Tuesday, July 8, 2014

My “seamanlike”uncle



 






Writer: Ioanna Balafa

We all are or have been faced with the loss. One, two or more times. Maybe you think it will not happen to you until it does. The irony is that you often think about life, how short it may be, if you’ll have the time to do everything you want. To become the only repressed person on earth! Then come the questions about the one who’s gone. Did he have the chance to do what he really wanted in his life? Did he love and be loved enough? What he was thinking when he knew that the end is near? How did he endure the physical pain of illness? And when you think all of these then your mind and body hurt.

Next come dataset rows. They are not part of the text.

Computed values

| crystal | symmetry | case | theory | remark | result | expt. |
|---|---|---|---|---|---|---|
| La2Ga2Si | Cmcm | - | r²SCAN+rVV10 | - | bulk modulus K 73 GPa | - |
| Y4Sb3Se | Cmmm | - | PBEsol | - | mean specific surface energy of the Wulff polyhedron 0.594 J/m²; flatness of the Wulff construction 1; degree of elongation of the equilibrium particle shape 1.07; Wulff crystal sphericity 0.81; energy of formation for a particle 5 nanometres in size -1.232 eV/atom | - |
| CaMgF4 | P2_1/c | - | DD-r²SCANH | - | calculated band-gap energy 13.36 eV | - |
| CoPd7 | I4/mmm | - | r2SCAN | - | net spin moment 0.55 μB per atom | - |
| InAsS4 | I-4 | - | r²SCAN+rVV10 | - | volume per atom 25.3 Å³/atom | - |
| Ta4Ga2N | Pbam | (1 0 1) face | r²SCAN+rVV10 | - | surface energy 2.70 J/m² | - |
| BaY2NiO5 | Immm | - | r²SCAN+U | - | net spin moment 0.00 μB per atom | - |
| MnAl12 | Im-3 | (3 1 0) face | r2SCAN | - | surface energy 1.16 J/m² | - |
| Ag3AsSe4 | Pmn2_1 | (1 2 0) face | r²SCAN+rVV10 | perhaps lowered by a distortion | surface energy 0.33 J/m² | - |
| Co9Si4 | I4/mcm | (1 1 0) face, slab: large | BEEF-vdW, on RPBE's structures | - | adsorption energy ΔE_S calculated with the BEEF-vdW functional -2.42 eV | - |
| HfNb2C2 | Immm | (0 1 0) face | r2SCAN | - | surface energy 2.18 J/m² | - |
| Sr2HfO4 | P4_2/ncm | - | HSE06 | - | calculated band-gap energy 5.41 eV | - |
| SmPt4Al6 | P-6m2 | - | r2SCAN | - | G 58 GPa; elastic modulus 154 GPa | - |
| Al2SiTe | I-42d | - | r²SCAN+rVV10, harmonic | - | lowest Γ-point optical phonon frequency (r2SCAN, negative if imaginary) 79 cm^-1; r2SCAN wavenumber of the highest optical mode at Γ excluding the non-analytical term 474 cm^-1; ω_min at cell-doubling q-points (r2SCAN, negative if imaginary) 61 cm^-1; largest imaginary phonon frequency (r2SCAN, given as negative, 0 if none) 0 cm^-1; highest lattice vibrational frequency from the r2SCAN meta-GGA 490 cm^-1; mean vibrational frequency from the r²SCAN functional 234 cm^-1 | - |
| Ga2Si2O7 | C2/m | - | HSE06 | - | calculated band-gap energy 5.74 eV | - |
| HfGeTe4 | Cmc2_1 | - | QSGW | - | QSGW direct band gap 0.91 eV | - |
| BeAl2GeN4 | I-42m | - | r2SCAN | - | ΔH_f -1.16 eV/atom | - |
| Mg2InTaO6 | R3 | - | r2SCAN | - | crystal density 6.54 g/cm^3; E_compound − E_competing phases 20 meV per atom; energy of cohesion 5.83 eV/atom | - |
| SmHfF7 | P2_1/c | - | r2SCAN | - | crystal density 5.43 g/cm^3; E_compound − E_competing phases 15 meV per atom | - |
| BiAl2Se4 | P4/nnc | - | HSEsol | - | volume per atom 26.6 Å³/atom | - |
| GaTe | I4/mmm | - | PBEsol | - | net spin moment 0.00 μB per atom | - |
| CrCd4In7Sn4As16 | I-4 | - | r²SCANh | - | crystal density 5.56 g/cm^3; E_compound − E_competing phases 41 meV per atom | - |
| RbTlSe3 | P2_1/c | - | r²SCANh | - | volume per atom 36.6 Å³/atom | - |
| Ba2Au3Zn | Pmm2 | - | r2SCAN | - | crystal density 9.13 g/cm^3; E_compound − E_competing phases -9 meV per atom; energy of cohesion 3.36 eV/atom; density of states at the Fermi level 0.59 per eV per atom | - |
| InGa3Sb4 | P-43m | Mo-on-In substitution | the study of a defect in HSE06 (with r²SCAN+rVV10's lattice and size correction) | - | HSE06 donor charge transition level below the conduction band minimum 0.22 eV; deepest defect transition level measured from the nearer of the VBM and CBM (HSE06) 0.22 eV | - |
| Na2Ti3O7 | P2_1/m | - | HSE06 | - | calculated minimum direct energy gap 4.88 eV; crystal density 3.47 g/cm^3 | optical gap 3.7 eV (pristine, undoped, UV-vis diffuse reflectance), density 3.507 g/cm³ |
| SrBiFeTiO6 | R3 | - | r²SCAN+U | - | volume per atom 12.4 Å³/atom | - |
| HgIn2S4 | Fd-3m | - | the study of doping limits (r²SCAN, against HSE06's band edges) | - | n-type Fermi-level pinning position below the conduction band edge -0.66 eV; p-type Fermi-level pinning energy above the valence-band maximum 1.17 eV | - |
| ScGaN2 | Pmc2_1 | - | derived from a search for surface states (r²SCAN) | may differ on a face or cut of like energy | surface-to-bulk band gap ratio (semilocal DFT) 81 % | - |
| CaHg2 | P6/mmm | - | r²SCAN+rVV10 | - | ΔH_f -0.55 eV/atom | CaHg2 (phase not stated): formation enthalpy -169 kJ/mol (298 K, Knudsen effusion mass spectrometry) |
| NaCaAsO4 | Pnma | - | HSE06 | - | calculated band-gap energy 5.71 eV | - |
| W2NCl9 | P2_1/c | Ca interstitial defect | the study of a defect (r²SCAN+rVV10, against HSE06's band edges, with one trapped carrier's self-interaction removed) | - | defect formation energy at mid-gap under the most favorable growth conditions -0.51 eV; interstitial formation energy at mid-gap (elemental reference) -7.03 eV | - |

You might cry for a moment, you might cry for days, you might not cry at all. And having overcome the first shock then comes bereavement. In private, without many words, but also comes that unbearable feeling that if I won’t share my thoughts I’ll explode! Feelings of numbness frizzing, denial, anger, negotiation, acceptance, adaptation, remembrance.

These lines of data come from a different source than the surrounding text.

DFT results

DFT (r2SCAN) run on SrZn4 (Cmcm, no. 63) finished: mean Bader basin volume (Sr) = 19.3 Å³, mean Bader basin volume (Zn) = 20.2 Å³
DFT (r2SCAN) run on Eu2Te4O11 (C2/c, no. 15) finished: net magnetic moment = 0.7 μB/atom
DFT (r2SCAN) run on Mg3Ag3Sn (P63/m, no. 176) finished: formation energy = -0.1 eV/atom
r2SCAN+rVV10 run on C7H5Cl2O2Re (P21/m, no. 11) finished: quadrupole coupling size (O) = 0.553 MHz, highest NQR line (O) = 0.148 MHz, field gradient Vzz (Cl) = 21.6 ×10²¹ V/m², field gradient's asymmetry (Cl) = 0.08, quadrupole coupling size (Cl) = 42.8 MHz, highest NQR line (Cl) = 21.4 MHz
DFT (r2SCAN) run on MnRuRhZn (F-43m, no. 216) finished: reflectance (450 nm) = 56 %, reflectance (550 nm) = 56 %, reflectance (633 nm) = 60 %, reflectance (650 nm) = 60 %
DFT (r2SCAN) run on LaB5O9 (P21/c) finished: bulk over shear modulus = 1.72, longitudinal sound speed = 6.75 km/s, transverse sound speed = 3.86 km/s, mean sound speed = 4.29 km/s, Debye temperature = 594 K, minimum lattice thermal conductivity = 1.7 W/(m K)
DFT (r2SCAN) run on MgZr3Rh4 (R-3m) (remark: elastically unstable) finished: elastic constant (C11) = 217 GPa, elastic constant (C12) = 148 GPa, elastic constant (C13) = 120 GPa, elastic constant (C33) = 244 GPa, elastic constant (C44) = 3.9 GPa, elastic constant (C14) = -28.6 GPa
r2SCAN+rVV10 run on SrBiSb2 (P4/mmm, no. 123) finished: shear modulus = 13.5 GPa, Young's modulus = 37.3 GPa, Poisson ratio = 0.38, density = 7.55 g/cm³, hydrostatic bulk modulus = 50.3 GPa, universal anisotropy index = 1.7
DFT (r2SCAN) run on Sc4Rh2PtIn (R-3m, no. 166) finished: colour CIELAB (L*) = 65, colour CIELAB (a*) = 9, colour CIELAB (b*) = 2, colour CIELAB (C*) = 10
r2SCAN+rVV10 shifted to the HSE06 gap run on RbTl2LaCl6 (R3, no. 146) finished: refractive index at long wavelengths = 1.77, electronic permittivity = 3.12, refractive index at 589 nm = 1.80, birefringence at long wavelengths = 0.023, birefringence at 589 nm = 0.025, Abbe number = 30
r2SCAN+U+rVV10 run on CsNaWBr6 (P-31c, no. 163) finished: calculated least direct gap = 1.57 eV, calculated band gap with spin-orbit coupling = 1.37 eV
DFT (r2SCAN) run on AgRuF7 (P21/c) finished: formation energy = -1.8 eV/atom
r2SCAN+U run on LaCo3Cr4O12 (Im-3) finished: shear modulus = 107 GPa, Young's modulus = 276 GPa, Poisson ratio = 0.29, density = 5.99 g/cm³, hydrostatic bulk modulus = 221 GPa, universal anisotropy index = 0.22
DFT (r2SCAN) run on Fe2VTe4 (C2/m) finished: elastic constant (C44) = 28.4 GPa, elastic constant (C55) = 14.1 GPa, elastic constant (C66) = 10.7 GPa, elastic constant (C15) = 4.4 GPa, elastic constant (C25) = 10.3 GPa, elastic constant (C35) = 17.2 GPa
DFT (r2SCAN) run on LaYIn (I4mm, no. 107) finished: states at the Fermi level per eV per atom of its element (La 5d) = 0.58, states at the Fermi level per eV per atom of its element (La 4f) = 0.062, states at the Fermi level per eV per atom of its element (Y 4d) = 0.56, states at the Fermi level per eV per atom of its element (In 5s) = 0.010, states at the Fermi level per eV per atom of its element (In 5p) = 0.35
DFT (r2SCAN) run on LaPdGeP (P4/nmm) finished: reflectance (450 nm) = 46 %, reflectance (550 nm) = 38 %, reflectance (633 nm) = 33 %, reflectance (650 nm) = 32 %
DFT (r2SCAN) run on Ti6IrZn (Amm2) finished: formation energy = -0.3 eV/atom
r2SCAN+U run on Na2U2O5F2 (I4/mmm, no. 139) finished: electrons per atom (filled shells, F 2p) = 5.6, band centre from the valence band top (filled shells, F 2p) = -4.29 eV
r2SCAN+U run on BaTi8O16 (C2/c, no. 15) finished: field gradient Vzz (Ba) = 6.07 ×10²¹ V/m², field gradient's asymmetry (Ba) = 0.47, quadrupole coupling size (Ba) = 34.7 MHz, highest NQR line (Ba) = 17.9 MHz
DFT (r2SCAN) run on Y2PdSn4 (Amm2) finished: calculated band gap with spin-orbit coupling = 0.00 eV
DFT (r2SCAN) run on Y5In2Ga (Pbam, no. 55) finished: electrons per atom (filled shells, Y 4d) = 2.0, band centre from the Fermi level (filled shells, Y 4d) = -1.44 eV, electrons per atom (filled shells, In 5s) = 1.2, band centre from the Fermi level (filled shells, In 5s) = -5.57 eV, electrons per atom (filled shells, In 5p) = 2.5, band centre from the Fermi level (filled shells, In 5p) = -1.54 eV
DFT (r2SCAN) run on LaTaN3 (C2/m, no. 12) finished: field gradient Vzz (La) = 24.5 ×10²¹ V/m², field gradient's asymmetry (La) = 0.10, quadrupole coupling size (La) = 122 MHz, highest NQR line (La) = 26.1 MHz, field gradient Vzz (Ta) = 11.7 ×10²¹ V/m², field gradient's asymmetry (Ta) = 0.45
DFT (r2SCAN) run on CaOBr2 (Cm, no. 8) finished: calculated band gap = 2.5 eV
DFT (r2SCAN) run on Y2PtAg (Fm-3m) finished: volume = 22 Å³/atom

Even though you think that your time with someone is enough, that you’ve talked about everything, it’s not true. To be honest, the death of our loved ones is a wound which might take you to zero or to retake the worldview from the start, but it can also make you stay "trapped" in your feelings for a while. What remains are the change of seasons, lyrics, music and photos to remind you of moments and of scents. But a few guilties are remained too, because three hundred and something written words might not be enough to express all of your thoughts.

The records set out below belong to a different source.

DFT results

CdPbTe2 (space group R3m), two-dimensional crystal, 3L
functional: LDA
remark: doubtful
electron affinity (EA): 4.4 eV

BiFSrTe2, two-dimensional crystal
functional: LDA
remark: doubtful: the k-mesh, or the interpolation on it, may be too coarse
electron affinity (EA): 4.6 eV

wurtzite AgBr (space group P63mc), (11-20) surface, 8.7 Å film
functional: r2SCAN
electron affinity (EA): 4.2 eV
experimental value: AgBr (Fm-3m): electron affinity = 3.5 eV (p-type)

(010) ordered Hf0.5Zr0.5O2 surface (space group Cmmm), thickness t = 10.4 Å
functional: PBEsol
electron affinity (EA): 4.0 eV

YAlO3 (space group R-3c), (11-20) surface, 5.3 Å film
functional: PBEsol
electron affinity (EA): 2.3 eV

(100) AlAs2Ga2P surface (space group I-4m2), thickness t = 7.9 Å
functional: HSE06@PBE
electron affinity (EA): 3.8 eV

(001) AlN3Sc2 surface (space group Immm), thickness t = 18.3 Å
functional: PBE
electron affinity (EA): 2.7 eV

rock-salt BaO (space group Fm-3m), (110) surface, 5.9 Å film
functional: AM05
electron affinity (EA): 0.7 eV
experimental value: BaO (Fm-3m): electron affinity = 1 eV

(010) orthorhombic cesium lead bromide surface, thickness t = 9.1 Å
functional: HSE06
electron affinity (EA): 2.4 eV

(111) cuprite-type silver oxide surface, thickness t = 5.4 Å
functional: PBEsol
electron affinity (EA): 4.7 eV

ordered InSe0.75S0.25 (space group Pmn2_1), two-dimensional crystal, 2L
functional: PBE+D3(BJ)
remark: doubtful
electron affinity (EA): 4.7 eV

(010) ordered Sn0.5Ge0.5O2 surface (space group P2_12_12), thickness t = 10.2 Å
functional: HSE06@PBE
electron affinity (EA): 5.9 eV

ZrNCl (space group R-3m), sheet, 2 layers
functional: LDA
electron affinity (EA): 5.1 eV

InGaSe3 (space group R3c), (11-20) surface, 10.2 Å film
functional: r2SCAN
electron affinity (EA): 5.3 eV

(11-20) ordered Mg0.75Zn0.25O surface (space group R-3m), thickness t = 7.6 Å
functional: PBEsol
electron affinity (EA): 3.4 eV

(11-20) 9R-zinc sulfide surface (space group R3m), thickness t = 5.6 Å
functional: PBE
electron affinity (EA): 3.3 eV
experimental value: ZnS (phase not stated): electron affinity = 3.9 eV (300 K)

tetragonal silver iodide (space group P4/nmm), two-dimensional crystal, 1 layer thick
functional: HSE06
electron affinity (EA): 3.2 eV

InSe (space group R3m), sheet, 1 layer
functional: HSE06+D3(BJ)
electron affinity (EA): 4.0 eV
experimental value: InSe (layered, R3m): electron affinity = 4.45 eV (few layers)

(110) zincblende cadmium sulfide surface (space group F-43m), thickness t = 6.2 Å
functional: r2SCAN
electron affinity (EA): 3.9 eV
experimental value: CdS (P63mc): electron affinity = 4.5 eV (approximate value)

SnSb2Te4 (space group R-3m), sheet, 1 layer
functional: r2SCAN+rVV10
electron affinity (EA): 4.2 eV

(10-10) Cd3SSe2 surface (space group P-3m1), thickness t = 3.4 Å
functional: optB88-vdW
electron affinity (EA): 4.7 eV

(110) orthorhombic silver indium sulfide surface, thickness t = 10.6 Å
functional: r2SCAN
electron affinity (EA): 4.9 eV

(11-20) BiGa2P surface (space group R3m), thickness t = 4.2 Å
functional: AM05
electron affinity (EA): 3.4 eV

cooperite (platinum(II) sulfide), (101) facet, thickness t = 12.1 Å
functional: r2SCAN
electron affinity (EA): 4.9 eV

(100) InO3Sc surface (space group C2/m), thickness t = 11.6 Å
functional: vdW-DF-C09
electron affinity (EA): 4.2 eV

(11-20) CSeY2 surface (space group R-3m), thickness t = 7.4 Å
functional: PBEsol
electron affinity (EA): 2.6 eV

(001) CdNa4S4Zn surface (space group I222), thickness t = 21.8 Å
functional: LDA
electron affinity (EA): 3.1 eV

(11-20) BaFNSr surface (space group R3m), thickness t = 3.8 Å
functional: HSE06@PBE
electron affinity (EA): 1.3 eV

ZnCl2 (space group P42/nmc), sheet, 1 layer
functional: r2SCAN+D3(BJ)
electron affinity (EA): 3.1 eV

barium hydride chloride (BaHCl), slab cut parallel to the (100) plane, ~9 Å thick, outermost Ba replaced by Pb
functional: HSE06@PBE
electron affinity (EA): 2.5 eV

wurtzite InN (space group P63mc), (10-10) surface, 9.2 Å film
functional: PBE+D3
electron affinity (EA): 4.7 eV
experimental value: InN (P63mc): electron affinity = 5.8 eV

(110) 3C-silicon carbide surface, H-terminated 10.8 Å slab
functional: PBE
electron affinity (EA): 3.2 eV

I have no idea what happens after death, but I greet my “seamanlike”uncle who teached us how to swim, sing and paint, with the promise not to forget him though he didn’t manage to grow old as much as he wanted by making his hut near the sea with all of us as his exceptional guests, us who loved him and still do. These are words written with caution for anyone who has experienced or is experiencing the loss by dealing with it in his own way and his own thoughts when he falls to sleep. Words in no purpose to destroy anyone’s good mood, but in purpose to always “remember not to forget” those who are gone by recreating positive feelings, without forget to live, to fall in love and to respect.